The City was last night braced for the first cut in interest rates for two years after the Bank of England's chief economist warned that the weakness of growth required cheaper borrowing.

Charles Bean prompted speculation of an August boost to consumer spending and the dormant housing market when it was revealed that he was one of two members of the Bank's monetary policy committee voting for a reduction in rates earlier this month.

Minutes of the MPC's monthly meeting showed that Mr Bean and fellow committee member Marian Bell were the first to vote for an easing of policy since the summer of 2003. Although they were outvoted 7:2 on the nine-strong committee, City analysts said there had been a marked change from the previous month, when there had been talk of rates increasing.

"June's MPC minutes offered strong support for our view that interest rates will be falling as early as August," said Jonathan Loynes of Capital Economics. He added that rates were likely to fall more rapidly than the City was expecting and would reach 3.5% by the middle of next year.

What the exercise asks:
Answer the following questions using the passage on interest rates above.
(a) According to the Bank of England's chief economist, what made cheaper borrowing necessary?
(b) Which committee member joined Charles Bean in voting for a reduction in rates?
(c) What level did Jonathan Loynes say rates would reach by "the middle of next year"?

Source information:
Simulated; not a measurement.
{"formula": "CuNiMnS4", "space_group": "Imma", "property": "band gap", "method": {"name": "HSE06, without phonons or spin–orbit coupling", "program": "dft", "known_error": "In our tests HSE06 left no gap in two magnets that are measured to have one of about 1 eV or more."}, "notes": ["The calculation keeps the crystal's symmetry, so it could miss a gap that needs orbitals or charges to order, or atoms to pair.", "The remaining notes are on the crystal's structure and ground state.", "Without a U, r²SCAN can turn an insulating sulfide or selenide with moments into a metal, as r²SCAN did GaV₄S₈ in our tests, though most such metals had no gap in HSE06 either.", "r²SCAN can give a metal moments that are too large, or that the real one lacks, and can choose the wrong order."], "values": {"band_gap_eV": 0.0}, "structure": {"cell": {"a": 6.83, "b": 6.876, "c": 9.62}, "sites": [["Cu", "4e", 0, 0.25, 0.6225], ["Ni", "4a", 0, 0, 0], ["Mn", "4c", 0.25, 0.25, 0.25], ["S", "8h", 0, 0.0171, 0.2404], ["S", "8i", 0.2295, 0.25, 0.0094]], "relaxed_in": "r²SCAN", "starting_structure": "a calculated one from the Alexandria database"}, "ground_state": {"method": "r²SCAN", "program": "dft", "energy_above_hull_meV_per_atom": 2, "band_gap_eV": 0.0, "magnetic_order": "ferrimagnetic"}, "notes_on_the_results": {"notes": ["Neither spin has a gap at the Fermi level in HSE06."]}, "run_times": {"this_property": ["HSE06 single point with band energies, 2 runs (14 atoms, 4×4×4 k-mesh, bands at 11 k-points, spin-polarised): 58 to 73 s each on 16 vCPUs (AMD EPYC).", "PBEsol+U single point, 6 runs (14 atoms, 16 k-points, spin-polarised): 8 to 27 s each on 4 vCPUs (AMD EPYC), summing to 85 s.", "PBEsol+U search for the lowest filling of the orbitals (14 atoms, 16 k-points, spin-polarised, light settings): 18 s on 4 vCPUs (AMD EPYC).", "Together these used 42 vCPU-minutes."]}}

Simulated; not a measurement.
{"formula": "La2MgCu4Zn3", "space_group": "P-4m2", "property": "electric field gradients and quadrupole couplings", "method": {"name": "r²SCAN", "program": "dft", "known_error": "In our tests on 74 crystals, 83 quadrupole couplings of various elements lay typically 10% from the measured ones, and within 25% four times in five, though small ones can be far off."}, "notes": ["The gradients are for atoms at rest. Vzz is the tensor's principal value of largest size. A coupling is the size of eQVzz/h, for the isotope's tabulated quadrupole moment Q (Stone, IAEA, INDC(NDS)-0833, 2021). A site's number counts its element's sites in the structure's order."], "caution": "Some of these results are doubtful; see the notes after them.", "structure": {"cell": {"a": 4.221, "c": 10.586}, "sites": [["La", "2g", 0, 0.5, 0.2676], ["Mg", "1a", 0, 0, 0], ["Cu", "1c", 0.5, 0.5, 0.5], ["Cu", "1d", 0, 0, 0.5], ["Cu", "2g", 0, 0.5, 0.8532], ["Zn", "1b", 0.5, 0.5, 0], ["Zn", "2g", 0, 0.5, 0.6174]], "relaxed_in": "r²SCAN", "starting_structure": "a calculated one from the Alexandria database"}, "values": {"sites": {"La": {"Vzz_1e21_V_per_m2": 2.13, "asymmetry": 0.33, "isotope": "139La", "quadrupole_coupling_size_MHz": 10.6, "highest_NQR_line_MHz": 2.25}, "Mg": {"Vzz_1e21_V_per_m2": -0.37, "asymmetry": 0.0, "isotope": "25Mg", "quadrupole_coupling_size_MHz": 1.79, "highest_NQR_line_MHz": 0.536}, "Cu1": {"Vzz_1e21_V_per_m2": 1.52, "asymmetry": 0.0, "Vzz_axis": "along c", "isotope": "63Cu", "quadrupole_coupling_size_MHz": 8.1, "highest_NQR_line_MHz": 4.05}, "Cu2": {"Vzz_1e21_V_per_m2": 1.73, "asymmetry": 0.0, "Vzz_axis": "along c", "isotope": "63Cu", "quadrupole_coupling_size_MHz": 9.22, "highest_NQR_line_MHz": 4.61}, "Cu3": {"Vzz_1e21_V_per_m2": 2.53, "asymmetry": 0.92, "Vzz_axis": "at right angles to c", "isotope": "63Cu", "quadrupole_coupling_size_MHz": 13.4, "highest_NQR_line_MHz": 7.62}, "Zn1": {"Vzz_1e21_V_per_m2": -1.59, "asymmetry": 0.0, "isotope": "67Zn", "quadrupole_coupling_size_MHz": 4.7, "highest_NQR_line_MHz": 1.41}, "Zn2": {"Vzz_1e21_V_per_m2": -1.1, "asymmetry": 0.29, "isotope": "67Zn", "quadrupole_coupling_size_MHz": 3.23, "highest_NQR_line_MHz": 0.954}}}, "ground_state": {"method": "r²SCAN", "program": "dft", "energy_above_hull_meV_per_atom": 67, "magnetic_order": "none"}, "notes_on_the_results": {"notes": ["By Löwdin's projections, Cu1's d orbitals hold 9.77 electrons, and dxy + dx²−y² − (dxz + dyz)/2 − dz² is +0.02, with z along the axis of Vzz; Cu2's d orbitals hold 9.77 electrons, and dxy + dx²−y² − (dxz + dyz)/2 − dz² is +0.01, with z along the axis of Vzz; Cu3's d orbitals hold 9.79 electrons, and dxy + dx²−y² − (dxz + dyz)/2 − dz² is 0.00, with z along the axis of Vzz. These counts move charge from anions to cations, so they compare only between sites with like neighbours, and to about 0.03 electron. A positive imbalance makes Vzz more positive, but uneven p orbitals, which aren't counted, often outweigh it.", "At La, Mg, Zn1 and Zn2, a coarser mesh of k-points may change the gradient by up to a quarter, or by 0.04 × 10²¹ V/m² where it is small.", "Where the asymmetry is near 1, Vzz's sign and axis say little."]}, "run_times": {"this_property": ["r²SCAN single point with electric field gradients (10 atoms, 2,250 k-points): 48 s on 16 vCPUs (AMD EPYC).", "r²SCAN single point with electric field gradients (10 atoms, 968 k-points): 82 s on 4 vCPUs (AMD EPYC).", "r²SCAN single point (10 atoms, 486 k-points): 68 s on 4 vCPUs (AMD EPYC).", "Together these used 23 vCPU-minutes."]}}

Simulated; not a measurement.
{"formula": "BaSrYSbO6", "space_group": "P222", "property": "Bader charges", "method": {"name": "r²SCAN, with Bader's analysis of the density", "program": "our DFT code", "known_error": "In our tests on over 100 crystals, our DFT code's and VASP's mean charges of an element differed by 0.01 e in the median, and by about 0.3 e at most, in perchlorates, where our DFT code's match a calculation with all the electrons."}, "notes": ["A Bader charge is not an oxidation state: in a salt it's usually smaller, and in an alloy it also counts how the atoms share the space.", "Our own script averages the atoms' charges, and gives any maximum of the density on a bond between two like atoms of a non-metal or metalloid to those atoms.", "The values leave out spin–orbit coupling.", "The remaining notes are on the crystal's structure and ground state.", "The gap in r²SCAN is typically 20 to 30% too narrow, by our tests."], "caution": "The crystal's structure or ground state is in some doubt; see the notes after the results.", "values": {"mean_charges_e": {"Ba": 1.58, "Sr": 1.64, "Y": 2.22, "Sb": 3.06, "O": -1.41}, "mean_basin_volumes_Å3": {"Ba": 22.4, "Sr": 17.3, "Y": 11.8, "Sb": 8.7, "O": 14.3}}, "structure": {"cell": {"a": 8.356, "b": 8.343, "c": 8.365}, "sites": [["Ba", "1a", 0, 0, 0], ["Ba", "1b", 0.5, 0, 0], ["Ba", "1c", 0, 0.5, 0], ["Ba", "1h", 0.5, 0.5, 0.5], ["Sr", "1d", 0, 0, 0.5], ["Sr", "1e", 0.5, 0.5, 0], ["Sr", "1f", 0.5, 0, 0.5], ["Sr", "1g", 0, 0.5, 0.5], ["Y", "4u", 0.2502, 0.2504, 0.7484], ["Sb", "4u", 0.2499, 0.2508, 0.2529], ["O", "4u", 0.0138, 0.2753, 0.2405], ["O", "4u", 0.2313, 0.2794, 0.4872], ["O", "4u", 0.2232, 0.0146, 0.278], ["O", "4u", 0.2622, 0.2293, 0.0154], ["O", "4u", 0.2816, 0.4857, 0.225], ["O", "4u", 0.4855, 0.2208, 0.2725]], "relaxed_in": "r²SCAN", "starting_structure": "a calculated one from the Materials Project"}, "ground_state": {"method": "r²SCAN", "program": "our DFT code", "energy_above_hull_meV_per_atom": 15, "magnetic_order": "none"}, "notes_on_the_results": {"notes": ["The remaining notes are on the crystal's structure and ground state.", "Learned potentials relaxed some other structures of this formula and put them higher, and DFT didn't calculate them, so one may still be lower."]}, "run_times": {"this_property": ["Our DFT code, r²SCAN single point with Bader charges (40 atoms, 96 k-points): 25 s on 16 vCPUs (AMD EPYC)."]}}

Result of this exercise:
(a) The weakness of growth.
(b) Marian Bell.
(c) 3.5%.